Add / Manage libraries in Spark Pool After the Deployment

Microsoft

May 25, 2020

The Official Document provide the guidance to add / manage libraries during the deployment in Apache Spark pool.

But in this article, we are going to discuss the steps, how the versions can be upgraded after the deployment of the Apache Spark Pool.

To list the current library version, you can use below code -

import pip #needed to use the pip functions

for i in pip.get_installed_distributions(local_only=True):

print(i)

To change / upgrade the library values, click on the spark pool on Azure Synapse Analytics Workspace

Navigate to "Packages" & you can find if there are any configurations files already uploaded.

Upload the "requirement.txt" file (in this example, we will be upgrading only "pandas" version)

Default version (pandas 0.23.4)

By checking the box "Force new settings on the Apache Spark pool (will immediately stop running Apache Spark applications)", the configurations will apply to the spark pool immediately by stop running current applications.

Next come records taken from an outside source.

Computed values

compound, symmetry, system, expt., method, mean atomic volume [Å³/atom]
In4AlP4Sb, No. 44, at a pressure of 2 GPa, -, CHGNet 0.3.0 (machine-learned potential), 25.5
Nb5Al3C, P63/mcm, -, -, DFT (r2SCAN), 15.7
SnGeSi10, No. 156, -, -, DFT-PBEsol, 21.3
Cs2Rh2NiS4, No. 67, -, -, PET-OMat-S (machine-learned potential), 26.1
1T-TiSe2, -, uniaxial [1-100] strain of -0.75%, unstrained TiSe2 (P-3m1): volume = 21.60 Å³/atom (diffraction), rev-vdW-DF2, 21.3
Zr6NiGa2, No. 189, -, -, SevenNet-l3i5 (machine-learned potential), 20.2
PuMg2, No. 227, -, -, DFT (r2SCAN), 26.1
Y6UO12, No. 148, -, -, MACE-MPA-0 (machine-learned potential), 14.5
Au2GeO3, No. 44, -, -, MACE-MPA-0 (machine-learned potential), 15.9
Hf6ZrTiN2, No. 123, "P4/mmm ordering, 33% unlike pairs", -, DFT-PBEsol, 17.4
Ba2LaAcO4Br2, No. 38, -, -, MACE-MPA-0 (machine-learned potential), 25.9
cubic perovskite BaSiO3, -, -, -, SevenNet-l3i5+D3(BJ) (machine-learned potential), 11.1
Zr2CuAsP, No. 156, -, -, DFT-PBEsol, 16.8
HfCuSiAs, No. 129, -, -, DFT-PBEsol, 15.6
I2Br, C2, -0.5% uniaxial strain along [100], -, MACE-MPA-0+D3(BJ) (machine-learned potential), 41.1
γ-ZrH, No. 131, (001) plane strained biaxially by -0.8%, unstrained ZrH (P42/mmc): volume = 13.01 Å³/atom (diffraction), DFT-PBEsol, 12.6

Computed values

compound, symmetry, case, functional, density of electronic states g(E) within roughly 0.4 eV on either side of the Fermi level [states/eV per atom]
Nb₆VPd, "I4/mmm, tetragonal", "Ta-on-vanadium substitution, 1 in 4", r2SCAN, 0.966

Confirm if the file is uploaded -

Once the upload is completed, run below code in spark pool to verify the versions -

import pip #needed to use the pip functions

for i in pip.get_installed_distributions(local_only=True):

print(i)

Version Upgraded to "pandas 1.0.1" successfully -

The change can be also verified using the "Activity Log" by selecting the latest operations related to "Create or Update Spark pools" by checking the change history.